B. Costs and expenses
- The
applicant, who was granted legal aid in the proceedings before this
Court, did not submit a claim for the reimbursement of costs and
expenses incurred in the proceedings before the domestic courts and
before the Court. The Court therefore does not make an award under
this head.
C. Default interest
- The
Court considers it appropriate that the default interest should be
based on the marginal lending rate of the European Central Bank, to
which should be added three percentage points.

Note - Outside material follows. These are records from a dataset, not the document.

ReMo2P3 (P-6m2)

This crystal was derived from WMo2P3 (P-6m2; itself made from MoP by substitution) by replacing W by Ta, then replacing Ta by Re.

Structure relaxed by PBE in the program VASP. Relaxed separately: the machine-learned potential PET-MAD-S 1.6.

Computing times, on virtual CPUs of a shared server
Method | k-points | One run
PBE (VASP) | 14×14×4 | 2.6 min on 1 CPU
TPSS (VASP) | 14×14×4 | 6.7 min on 4 CPUs
PET-MAD-S 1.6 | n/a | under 1 s on 1 CPU
One run is the wall time to compute the 6-atom cell from scratch, at fixed geometry with those k-points, plus any analysis of its bands, orbitals and charges, which differs between methods.

The density of states is a broadened average over interpolated bands, and can be 20% or more from the value at the Fermi level itself. The formation energy's elemental references include orthorhombic P.

data_ReMo2P3
_symmetry_space_group_name_H-M 'P-6m2'
_symmetry_Int_Tables_number 187
_cell_length_a 3.258
_cell_length_b 3.258
_cell_length_c 9.432
_cell_angle_alpha 90
_cell_angle_beta 90
_cell_angle_gamma 120
loop_
_atom_site_label
_atom_site_fract_x
_atom_site_fract_y
_atom_site_fract_z
P1 0 0 0.1645
P2 0 0 0.5
Mo1 0.6667 0.3333 0.3305
Re1 0.6667 0.3333 0

At 0 K, PBE finds no imaginary vibration at the zone centre.

Property | Method and value
Formation energy (eV/atom) | PBE gives −0.510, PET-MAD-S 1.6 gives −0.521
Volume per atom (Å³) | PBE gives 14.45, PET-MAD-S 1.6 gives 14.28
Bulk modulus (GPa) | PBE gives 231, PET-MAD-S 1.6 gives 219
Density of states at E_F (states/eV per atom) | PBE gives 0.33
Shear modulus (GPa) | PBE gives 123, PET-MAD-S 1.6 gives 134
Highest phonon at Γ (cm⁻¹) | PBE gives 415, PET-MAD-S 1.6 gives 446

It has no band gap in PBE, and the states at the Fermi level are mainly Mo d and Re d.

Computed properties of RuCoNiPt2Al5 (Amm2)

This crystal was modelled from RuCoNi3Al5 (Amm2; itself made from NiAl by substitution) by replacing 66.7% of the Ni by Pt in an ordered pattern.

VASP relaxed the cell in PBE, with PBE PAW potentials (Al, Co, Ni, Ru_pv, Pt), a 450 eV cutoff, Gaussian smearing of 0.1 eV. A copy was also relaxed with the machine-learned potential PET-OMat-S.

Computing times, on virtual CPUs of a shared server
Method | k-points | One run
PBE (VASP) | 10×7×7 | 3.2 min on 12 CPUs
PET-OMat-S | n/a | under 1 s on 1 CPU
One run is the wall time to compute the 10-atom cell from scratch, at fixed geometry with those k-points, plus any analysis of its bands, orbitals and charges, which differs between methods.

The density of states is a broadened average over interpolated bands, and can be 20% or more from the value at the Fermi level itself. The spins were started parallel, and another order may lie lower.

Property | PBE | PET-OMat-S
Formation energy (eV/atom) | −0.792 | −0.787
Spin moment per atom (μB) | 0.12 | n/a
Volume per atom (Å³) | 13.36 | 13.34
Bulk modulus (GPa) | n/a | 177
Density of states within 0.4 eV of E_F (states/eV per atom) | 0.37 | n/a

It has no band gap in PBE.

At 0 K, PET-OMat-S finds no imaginary vibration in a supercell of 80 atoms. Its PBE energy of mixing from RuCoNi3Al5 and RuCoPt3Al5 in the Amm2 structure is −6 meV/atom.

data_RuCoNiPt2Al5
_symmetry_space_group_name_H-M 'Amm2'
_symmetry_Int_Tables_number 38
_cell_length_a 3.11
_cell_length_b 4.151
_cell_length_c 20.701
_cell_angle_alpha 90
_cell_angle_beta 90
_cell_angle_gamma 90
loop_
_atom_site_label
_atom_site_fract_x
_atom_site_fract_y
_atom_site_fract_z
Al1 0.5 0 0.5002
Al2 0.5 0 0.8973
Al3 0.5 0 0.2945
Al4 0.5 0 0.7063
Al5 0.5 0 0.1014
Co1 0 0 0.8006
Pt1 0 0 0.3966
Ni1 0 0 0.199
Pt2 0 0 0.6042
Ru1 0 0 0.9999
Monoclinic TaW2Ge3Si3 from first principles

This crystal was derived from VW2Ge3Si3 (Cm; itself made from WSi2 by substitution) by replacing V by Ta.

Method
We optimised the atoms and lattice with plane-wave PBEsol, keeping the symmetry. For comparison we relaxed it with the machine-learned potential PET-OMAD-S.

Computing times, on virtual CPUs of a shared Intel Xeon (Granite Rapids) server
Method | k-points | One run
PBEsol | 11×11×11 | 2.3 min on 6 CPUs
r2SCAN+SOC | 11×11×11 | 8 min on 8 CPUs
PET-OMAD-S | n/a | under 1 s on 1 CPU
One run is the wall time to compute the 9-atom cell from scratch, at fixed geometry with those k-points, plus any analysis of its bands, orbitals and charges, which differs between methods.

The density of states is a broadened average over interpolated bands, and can be 20% or more from the value at the Fermi level itself.

Structure
data_TaW2Ge3Si3
_symmetry_space_group_name_H-M 'Cm'
_symmetry_Int_Tables_number 8
_cell_length_a 12.734
_cell_length_b 3.268
_cell_length_c 8.092
_cell_angle_alpha 90
_cell_angle_beta 129.43
_cell_angle_gamma 90
loop_
_atom_site_label
_atom_site_fract_x
_atom_site_fract_y
_atom_site_fract_z
Si1 0.9999 0 0.6632
Si2 0.9966 0 0.3367
Si3 0.6633 0 0.9993
Ta1 0.6642 0 0.6657
Ge1 0.3357 0 0.0042
Ge2 0.3382 0 0.671
Ge3 0.6635 0 0.3272
W1 0.0028 0 0.9992
W2 0.3358 0 0.3335

Properties
Property | Method and value
Formation energy (eV/atom) | PBEsol gives −0.278, PET-OMAD-S gives −0.267
Volume per atom (Å³) | PBEsol gives 14.45, PET-OMAD-S gives 14.46
Bulk modulus (GPa) | PET-OMAD-S gives 186
Density of states at E_F (states/eV per atom) | PBEsol gives 0.25

It has no band gap in PBEsol, and the states at the Fermi level are mainly W d and Ta d.

Stability
At 0 K, PET-OMAD-S finds no imaginary vibration in a supercell of 18 atoms.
Magnetic moments of CrSeO5 (P4/n)

The starting structure is that of VSO5 (P4/n), with V replaced by Cr, and S replaced by Se.

VASP relaxed the atoms and the lattice in PBE+U, with PBE PAW potentials (O, Cr_pv, Se), a 520 eV cutoff, Gaussian smearing of 0.05 eV, U = 3.7 eV on Cr d and 4×4×6 k-points along the computed cell's own vectors. r2SCAN was run once at that geometry, with no U, from the same starting spins. Its potential for Cr has the 3p shell in the core. The spins are collinear and spin–orbit coupling is left out, so no moment has an orbital part. An atom's moment is the part within a sphere round it, so the atoms' moments needn't add up to the cell's. In a test, such moments on V to Ni lay typically 0.2 to 0.4 μB from measured ordered moments. In a test, a search of spin orders like the one below ended with antiparallel spins for three in four known antiferromagnets, and with parallel ones for seven in eight ferromagnets.

Computing times, on virtual CPUs of a shared Intel Xeon server
Method | k-points | Work | Runs | Total CPU time
PBE+U (VASP) | 4×4×6 | 1 cell of 14 atoms, relaxed | 7 | 2.7 h
r2SCAN (VASP) | 4×4×6 | 1 cell of 14 atoms, fixed geometry | 1 | 13 min
A total includes any relaxation, mostly from another method's geometry, and further runs for band edges, spin states, other properties or references, whose cells and meshes can differ.

In a metal, r2SCAN tends to overstate moments. The PBE+U formation energy is against the pure elements, each relaxed by the same method but with no U on Cr. It includes the fitted corrections of Wang et al. (2021) that the Materials Project uses: −0.687 eV for each O and −1.999 eV for each Cr. In a test on known compounds, such values lay typically 0.05 eV per atom from measured enthalpies, and over 0.18 in one case of ten. It doesn't show whether the crystal is stable against other compounds.

Property | Method and value
Net spin moment of the 14-atom cell | PBE+U gives 4.00 μB, r2SCAN gives 4.00 μB
Formation energy | PBE+U gives −1.365 eV/atom
Volume | PBE+U gives 11.56 Å³ per atom

In PBE+U the state given has antiparallel spins that don't cancel, and no gap or one of under 0.1 eV. Its spins started with sizes of 4 μB on Cr. The crystal was first relaxed from a start with parallel spins, and two other patterns of signs were then tried at that geometry. The first state is the one given. The nearest other had antiparallel spins that cancel, and lay 2 meV per atom of Cr above it. So small a difference leaves the true order open. The relaxation kept the symmetry of the atoms and their starting spins. Any distortions of under 0.02 Å were then averaged out.

The crystal is tetragonal, P4/n (No. 85, origin choice 1), with a = 6.564 Å, c = 3.756 Å. These and the sites are of the conventional cell, and the computed one has 14 atoms.

Element | Site | Position | Spin moment in PBE+U (μB) | Spin moment in r2SCAN (μB)
O | 8g | 0.2984, 0.4269, 0.2560 | −0.02 | 0.00
O | 2c | 1/2, 0, 0.2164 | −0.48 | −0.39
Cr | 2c | 0, 1/2, 0.2939 | 2.55 | 2.36
Se | 2b | 0, 0, 1/2 | 0.02 | 0.02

FOR THESE REASONS, THE COURT UNANIMOUSLY
- Decides to join the applications;
- Declares the complaint under Article 5 § 1
made in application no. 42225/07 and the complaint under Article
7 § 1 made in both applications admissible and the remainder of
the applications inadmissible;
- Holds that there has been a violation of Article
5 § 1 of the Convention;
- Holds that there has been a violation of Article
7 § 1 of the Convention;
- Holds
(a) that
the respondent State is to pay the applicant, within three months
from the date on which the judgment becomes final in accordance with
Article 44 § 2 of the Convention, EUR 70,000
(seventy thousand euros), plus any tax that may be chargeable, in
respect of non-pecuniary damage;
(b) that
from the expiry of the above-mentioned three months until settlement
simple interest shall be payable on the above amount at a rate equal
to the marginal lending rate of the European Central Bank during the
default period plus three percentage points;
- Dismisses the remainder of the applicant’s
claim for just satisfaction.
Done in English, and notified in writing on 13 January 2011, pursuant
to Rule 77 §§ 2 and 3 of the Rules of Court.